• EXERCISE
Determine how many lines of the material hold the word "without", and answer with the number only.

• RECORD EXTRACTS
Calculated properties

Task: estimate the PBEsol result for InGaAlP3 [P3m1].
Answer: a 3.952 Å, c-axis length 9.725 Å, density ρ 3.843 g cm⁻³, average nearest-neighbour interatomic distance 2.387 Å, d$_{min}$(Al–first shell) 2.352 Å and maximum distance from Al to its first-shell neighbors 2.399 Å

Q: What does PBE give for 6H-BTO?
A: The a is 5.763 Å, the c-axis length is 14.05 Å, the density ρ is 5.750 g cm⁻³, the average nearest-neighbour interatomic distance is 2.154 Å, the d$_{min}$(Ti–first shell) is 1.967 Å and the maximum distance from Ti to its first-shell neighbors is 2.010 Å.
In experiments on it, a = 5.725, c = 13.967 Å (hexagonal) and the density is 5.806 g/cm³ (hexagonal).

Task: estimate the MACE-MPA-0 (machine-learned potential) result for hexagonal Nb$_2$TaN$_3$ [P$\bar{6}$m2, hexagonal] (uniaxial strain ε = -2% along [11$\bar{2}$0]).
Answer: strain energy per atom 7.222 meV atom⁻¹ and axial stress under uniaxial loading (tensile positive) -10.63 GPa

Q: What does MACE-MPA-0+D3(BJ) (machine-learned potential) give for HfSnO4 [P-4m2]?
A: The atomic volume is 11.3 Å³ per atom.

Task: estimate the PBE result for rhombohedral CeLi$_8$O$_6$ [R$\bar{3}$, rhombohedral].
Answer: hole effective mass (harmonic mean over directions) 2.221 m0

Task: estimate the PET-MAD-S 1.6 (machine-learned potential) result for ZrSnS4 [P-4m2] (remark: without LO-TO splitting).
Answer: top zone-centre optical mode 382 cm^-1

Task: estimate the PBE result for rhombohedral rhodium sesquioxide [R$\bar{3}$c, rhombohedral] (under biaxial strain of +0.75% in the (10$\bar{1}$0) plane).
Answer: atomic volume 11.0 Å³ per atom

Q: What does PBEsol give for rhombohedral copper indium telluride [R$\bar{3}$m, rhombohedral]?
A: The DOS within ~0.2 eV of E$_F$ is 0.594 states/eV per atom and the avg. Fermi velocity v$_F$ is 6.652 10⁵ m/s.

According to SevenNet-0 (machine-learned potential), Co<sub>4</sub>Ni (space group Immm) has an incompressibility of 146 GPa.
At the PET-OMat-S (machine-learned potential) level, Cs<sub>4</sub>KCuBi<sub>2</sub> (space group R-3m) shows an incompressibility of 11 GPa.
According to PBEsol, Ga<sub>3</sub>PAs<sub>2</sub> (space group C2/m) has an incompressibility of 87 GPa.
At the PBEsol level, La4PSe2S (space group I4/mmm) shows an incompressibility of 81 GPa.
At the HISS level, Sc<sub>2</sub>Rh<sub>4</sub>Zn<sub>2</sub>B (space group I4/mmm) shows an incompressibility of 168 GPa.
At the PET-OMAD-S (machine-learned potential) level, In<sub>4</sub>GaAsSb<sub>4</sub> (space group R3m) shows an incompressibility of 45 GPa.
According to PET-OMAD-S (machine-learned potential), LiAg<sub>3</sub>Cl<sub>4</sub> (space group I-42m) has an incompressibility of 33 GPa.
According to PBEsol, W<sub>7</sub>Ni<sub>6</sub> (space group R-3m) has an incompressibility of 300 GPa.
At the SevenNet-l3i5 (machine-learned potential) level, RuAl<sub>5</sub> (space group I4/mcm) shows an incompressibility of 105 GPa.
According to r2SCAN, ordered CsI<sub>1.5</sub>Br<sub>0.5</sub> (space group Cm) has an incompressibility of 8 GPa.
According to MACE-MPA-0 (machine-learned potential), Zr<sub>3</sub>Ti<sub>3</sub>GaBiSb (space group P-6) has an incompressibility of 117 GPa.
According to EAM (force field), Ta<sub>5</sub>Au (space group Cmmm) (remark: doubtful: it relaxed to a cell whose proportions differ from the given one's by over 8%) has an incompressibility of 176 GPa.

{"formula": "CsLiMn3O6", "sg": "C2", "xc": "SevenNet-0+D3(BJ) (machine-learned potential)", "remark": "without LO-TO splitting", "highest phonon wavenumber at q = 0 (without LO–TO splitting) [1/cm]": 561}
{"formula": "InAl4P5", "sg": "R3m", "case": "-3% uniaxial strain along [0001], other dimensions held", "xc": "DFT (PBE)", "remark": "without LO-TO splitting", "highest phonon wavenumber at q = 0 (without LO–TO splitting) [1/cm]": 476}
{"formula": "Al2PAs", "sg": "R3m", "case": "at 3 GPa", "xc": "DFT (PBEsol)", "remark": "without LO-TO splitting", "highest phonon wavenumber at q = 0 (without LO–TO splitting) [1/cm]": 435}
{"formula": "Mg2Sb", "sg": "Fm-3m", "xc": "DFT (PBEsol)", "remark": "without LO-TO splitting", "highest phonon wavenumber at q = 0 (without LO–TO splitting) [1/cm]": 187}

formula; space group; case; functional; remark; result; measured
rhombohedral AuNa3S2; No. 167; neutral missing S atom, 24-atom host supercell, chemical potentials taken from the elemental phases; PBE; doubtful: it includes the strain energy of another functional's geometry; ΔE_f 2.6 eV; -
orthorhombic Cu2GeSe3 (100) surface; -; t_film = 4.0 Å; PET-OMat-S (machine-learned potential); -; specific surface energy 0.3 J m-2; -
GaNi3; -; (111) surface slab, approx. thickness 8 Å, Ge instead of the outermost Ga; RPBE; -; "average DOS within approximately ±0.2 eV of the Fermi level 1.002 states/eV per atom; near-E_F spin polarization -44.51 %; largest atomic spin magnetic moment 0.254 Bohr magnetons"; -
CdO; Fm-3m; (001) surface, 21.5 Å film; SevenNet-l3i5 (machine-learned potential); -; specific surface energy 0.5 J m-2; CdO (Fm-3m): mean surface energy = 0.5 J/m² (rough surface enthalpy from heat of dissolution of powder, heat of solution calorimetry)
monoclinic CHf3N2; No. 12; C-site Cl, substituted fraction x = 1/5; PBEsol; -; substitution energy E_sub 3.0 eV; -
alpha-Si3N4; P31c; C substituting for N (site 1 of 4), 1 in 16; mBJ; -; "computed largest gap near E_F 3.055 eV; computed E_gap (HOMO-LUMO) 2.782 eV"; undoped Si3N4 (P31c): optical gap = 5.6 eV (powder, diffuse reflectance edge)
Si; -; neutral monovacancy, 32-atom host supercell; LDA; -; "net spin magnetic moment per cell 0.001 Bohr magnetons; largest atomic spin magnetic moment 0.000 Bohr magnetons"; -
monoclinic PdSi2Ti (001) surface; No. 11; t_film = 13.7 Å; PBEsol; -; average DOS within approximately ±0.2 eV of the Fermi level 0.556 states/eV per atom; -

* * *

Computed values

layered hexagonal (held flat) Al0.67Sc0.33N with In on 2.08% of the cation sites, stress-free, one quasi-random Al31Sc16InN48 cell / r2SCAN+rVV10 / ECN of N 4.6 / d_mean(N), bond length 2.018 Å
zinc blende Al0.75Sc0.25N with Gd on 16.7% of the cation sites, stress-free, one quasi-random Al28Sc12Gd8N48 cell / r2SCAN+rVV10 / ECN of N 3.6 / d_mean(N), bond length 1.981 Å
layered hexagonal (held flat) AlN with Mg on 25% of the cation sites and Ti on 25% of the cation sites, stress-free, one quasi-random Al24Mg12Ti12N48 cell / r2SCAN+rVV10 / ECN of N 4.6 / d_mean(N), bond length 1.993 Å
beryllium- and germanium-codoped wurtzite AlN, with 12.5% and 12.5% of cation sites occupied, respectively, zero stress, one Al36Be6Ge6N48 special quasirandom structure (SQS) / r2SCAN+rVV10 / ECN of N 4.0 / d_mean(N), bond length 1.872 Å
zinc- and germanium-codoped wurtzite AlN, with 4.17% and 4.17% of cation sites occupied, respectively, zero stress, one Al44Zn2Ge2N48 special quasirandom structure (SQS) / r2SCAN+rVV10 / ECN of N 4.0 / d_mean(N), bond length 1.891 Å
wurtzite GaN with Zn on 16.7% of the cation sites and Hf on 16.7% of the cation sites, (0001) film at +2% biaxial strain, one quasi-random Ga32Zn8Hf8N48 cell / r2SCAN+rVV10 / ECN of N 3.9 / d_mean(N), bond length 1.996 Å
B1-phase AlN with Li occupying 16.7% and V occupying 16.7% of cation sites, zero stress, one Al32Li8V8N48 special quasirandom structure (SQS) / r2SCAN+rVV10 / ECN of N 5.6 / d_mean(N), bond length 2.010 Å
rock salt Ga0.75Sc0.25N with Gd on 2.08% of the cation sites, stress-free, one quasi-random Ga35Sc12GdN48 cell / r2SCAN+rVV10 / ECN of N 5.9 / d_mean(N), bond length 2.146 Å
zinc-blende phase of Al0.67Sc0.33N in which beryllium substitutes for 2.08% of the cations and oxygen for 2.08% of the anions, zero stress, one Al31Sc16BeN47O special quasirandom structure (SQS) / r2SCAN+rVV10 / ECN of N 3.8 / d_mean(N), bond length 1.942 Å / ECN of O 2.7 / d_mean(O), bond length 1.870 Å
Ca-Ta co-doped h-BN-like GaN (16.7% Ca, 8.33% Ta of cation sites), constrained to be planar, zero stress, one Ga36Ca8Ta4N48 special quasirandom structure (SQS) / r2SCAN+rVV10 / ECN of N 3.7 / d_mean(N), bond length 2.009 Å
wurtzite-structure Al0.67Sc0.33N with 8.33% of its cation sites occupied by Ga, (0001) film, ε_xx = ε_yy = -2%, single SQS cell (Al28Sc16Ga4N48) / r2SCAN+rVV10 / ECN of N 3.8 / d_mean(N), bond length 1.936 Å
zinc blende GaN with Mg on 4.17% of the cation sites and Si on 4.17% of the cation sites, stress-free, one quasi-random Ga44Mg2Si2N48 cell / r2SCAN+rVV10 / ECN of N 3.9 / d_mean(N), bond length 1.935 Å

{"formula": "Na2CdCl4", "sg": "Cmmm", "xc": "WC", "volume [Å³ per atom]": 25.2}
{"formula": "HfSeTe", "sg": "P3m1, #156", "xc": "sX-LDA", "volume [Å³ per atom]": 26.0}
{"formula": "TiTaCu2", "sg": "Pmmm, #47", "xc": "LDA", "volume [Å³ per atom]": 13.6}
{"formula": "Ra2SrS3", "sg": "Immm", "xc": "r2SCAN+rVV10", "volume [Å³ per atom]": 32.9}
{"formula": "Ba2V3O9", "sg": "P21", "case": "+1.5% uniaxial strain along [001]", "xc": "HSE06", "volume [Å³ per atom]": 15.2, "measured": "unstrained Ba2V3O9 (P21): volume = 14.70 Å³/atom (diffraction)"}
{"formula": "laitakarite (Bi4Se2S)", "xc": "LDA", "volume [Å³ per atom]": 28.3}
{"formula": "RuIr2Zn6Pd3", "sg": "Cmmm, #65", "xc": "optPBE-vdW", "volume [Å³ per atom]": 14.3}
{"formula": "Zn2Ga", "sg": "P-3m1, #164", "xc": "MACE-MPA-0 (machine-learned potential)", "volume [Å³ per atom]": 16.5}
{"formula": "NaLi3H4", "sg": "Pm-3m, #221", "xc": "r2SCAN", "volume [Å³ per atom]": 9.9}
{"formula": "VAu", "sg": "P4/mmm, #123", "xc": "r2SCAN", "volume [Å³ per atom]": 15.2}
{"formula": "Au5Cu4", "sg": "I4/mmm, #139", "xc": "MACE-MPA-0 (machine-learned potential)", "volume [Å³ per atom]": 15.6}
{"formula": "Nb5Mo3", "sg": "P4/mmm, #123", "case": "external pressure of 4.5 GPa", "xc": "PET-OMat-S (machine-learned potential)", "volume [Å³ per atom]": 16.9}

---

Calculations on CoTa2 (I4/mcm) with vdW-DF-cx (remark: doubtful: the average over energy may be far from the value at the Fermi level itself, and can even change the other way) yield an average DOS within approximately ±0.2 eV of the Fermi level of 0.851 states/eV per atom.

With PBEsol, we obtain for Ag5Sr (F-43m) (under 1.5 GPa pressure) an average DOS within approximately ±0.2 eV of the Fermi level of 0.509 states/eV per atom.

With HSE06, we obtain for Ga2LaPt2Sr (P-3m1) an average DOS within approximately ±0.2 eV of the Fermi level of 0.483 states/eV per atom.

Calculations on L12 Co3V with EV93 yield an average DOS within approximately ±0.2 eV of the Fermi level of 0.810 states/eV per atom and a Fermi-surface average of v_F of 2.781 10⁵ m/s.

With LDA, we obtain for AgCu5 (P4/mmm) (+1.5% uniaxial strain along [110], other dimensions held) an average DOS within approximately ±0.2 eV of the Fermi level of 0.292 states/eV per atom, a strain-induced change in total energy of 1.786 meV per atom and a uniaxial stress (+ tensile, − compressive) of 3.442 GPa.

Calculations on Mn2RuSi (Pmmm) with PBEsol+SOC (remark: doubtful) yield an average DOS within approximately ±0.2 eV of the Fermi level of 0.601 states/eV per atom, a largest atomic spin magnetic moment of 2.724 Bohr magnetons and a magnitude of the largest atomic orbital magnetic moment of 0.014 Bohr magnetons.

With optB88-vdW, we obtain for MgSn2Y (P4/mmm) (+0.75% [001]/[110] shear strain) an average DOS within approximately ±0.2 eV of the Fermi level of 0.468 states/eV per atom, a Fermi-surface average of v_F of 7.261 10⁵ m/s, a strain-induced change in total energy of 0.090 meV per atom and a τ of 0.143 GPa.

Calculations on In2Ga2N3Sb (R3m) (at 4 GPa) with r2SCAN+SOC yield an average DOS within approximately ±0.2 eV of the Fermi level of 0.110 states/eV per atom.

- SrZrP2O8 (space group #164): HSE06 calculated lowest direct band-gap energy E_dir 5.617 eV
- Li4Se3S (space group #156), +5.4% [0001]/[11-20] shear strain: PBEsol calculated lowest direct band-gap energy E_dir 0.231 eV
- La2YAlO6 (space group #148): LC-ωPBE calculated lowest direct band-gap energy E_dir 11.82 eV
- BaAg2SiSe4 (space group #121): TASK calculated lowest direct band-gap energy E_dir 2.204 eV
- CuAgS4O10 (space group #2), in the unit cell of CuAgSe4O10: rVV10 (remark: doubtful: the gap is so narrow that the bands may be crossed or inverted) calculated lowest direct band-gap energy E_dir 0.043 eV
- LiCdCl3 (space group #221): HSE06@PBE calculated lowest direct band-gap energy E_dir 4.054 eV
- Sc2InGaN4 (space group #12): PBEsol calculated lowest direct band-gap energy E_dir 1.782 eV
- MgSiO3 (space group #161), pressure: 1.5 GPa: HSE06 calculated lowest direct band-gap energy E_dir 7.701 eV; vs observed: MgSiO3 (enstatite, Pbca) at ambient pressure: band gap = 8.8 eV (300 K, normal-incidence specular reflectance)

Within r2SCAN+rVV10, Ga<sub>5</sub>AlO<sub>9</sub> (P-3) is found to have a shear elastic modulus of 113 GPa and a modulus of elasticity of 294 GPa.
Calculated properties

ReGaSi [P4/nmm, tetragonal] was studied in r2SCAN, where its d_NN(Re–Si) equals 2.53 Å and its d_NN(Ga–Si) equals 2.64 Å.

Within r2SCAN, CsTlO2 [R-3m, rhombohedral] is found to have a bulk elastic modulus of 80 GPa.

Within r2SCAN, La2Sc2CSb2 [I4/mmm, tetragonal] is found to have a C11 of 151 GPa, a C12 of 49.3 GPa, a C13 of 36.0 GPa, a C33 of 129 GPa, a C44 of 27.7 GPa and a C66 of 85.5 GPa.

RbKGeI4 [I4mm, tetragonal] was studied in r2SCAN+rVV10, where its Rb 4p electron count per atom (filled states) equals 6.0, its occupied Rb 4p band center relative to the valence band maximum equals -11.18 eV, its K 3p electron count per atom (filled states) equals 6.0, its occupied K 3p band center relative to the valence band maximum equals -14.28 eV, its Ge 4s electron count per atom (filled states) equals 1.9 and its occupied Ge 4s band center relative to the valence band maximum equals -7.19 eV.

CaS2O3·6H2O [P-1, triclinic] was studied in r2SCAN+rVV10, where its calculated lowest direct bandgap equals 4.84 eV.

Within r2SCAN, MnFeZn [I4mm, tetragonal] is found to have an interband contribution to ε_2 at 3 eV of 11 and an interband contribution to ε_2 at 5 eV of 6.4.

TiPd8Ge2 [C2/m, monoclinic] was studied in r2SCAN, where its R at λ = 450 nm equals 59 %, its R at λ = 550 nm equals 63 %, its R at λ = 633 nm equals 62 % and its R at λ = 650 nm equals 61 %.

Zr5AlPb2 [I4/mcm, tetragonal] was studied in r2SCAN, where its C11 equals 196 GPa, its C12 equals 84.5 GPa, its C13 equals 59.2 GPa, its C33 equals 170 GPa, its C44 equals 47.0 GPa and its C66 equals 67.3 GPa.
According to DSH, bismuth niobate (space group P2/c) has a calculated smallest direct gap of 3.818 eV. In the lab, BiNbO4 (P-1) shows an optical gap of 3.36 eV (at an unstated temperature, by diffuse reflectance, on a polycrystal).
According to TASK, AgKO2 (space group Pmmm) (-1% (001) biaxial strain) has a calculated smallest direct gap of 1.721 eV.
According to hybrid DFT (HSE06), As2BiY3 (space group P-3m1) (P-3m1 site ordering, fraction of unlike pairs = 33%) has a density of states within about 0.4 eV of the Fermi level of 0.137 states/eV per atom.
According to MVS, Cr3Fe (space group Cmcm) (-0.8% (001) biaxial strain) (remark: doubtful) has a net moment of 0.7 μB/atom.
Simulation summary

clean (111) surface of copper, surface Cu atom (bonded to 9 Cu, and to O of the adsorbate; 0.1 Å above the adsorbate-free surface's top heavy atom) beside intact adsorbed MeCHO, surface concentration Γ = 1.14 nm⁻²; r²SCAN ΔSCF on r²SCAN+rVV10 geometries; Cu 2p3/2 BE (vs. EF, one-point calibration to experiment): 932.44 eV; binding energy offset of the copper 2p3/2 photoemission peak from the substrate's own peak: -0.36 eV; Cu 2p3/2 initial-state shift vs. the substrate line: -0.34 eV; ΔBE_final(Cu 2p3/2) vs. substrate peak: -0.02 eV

• RESPONSE TO THE EXERCISE
5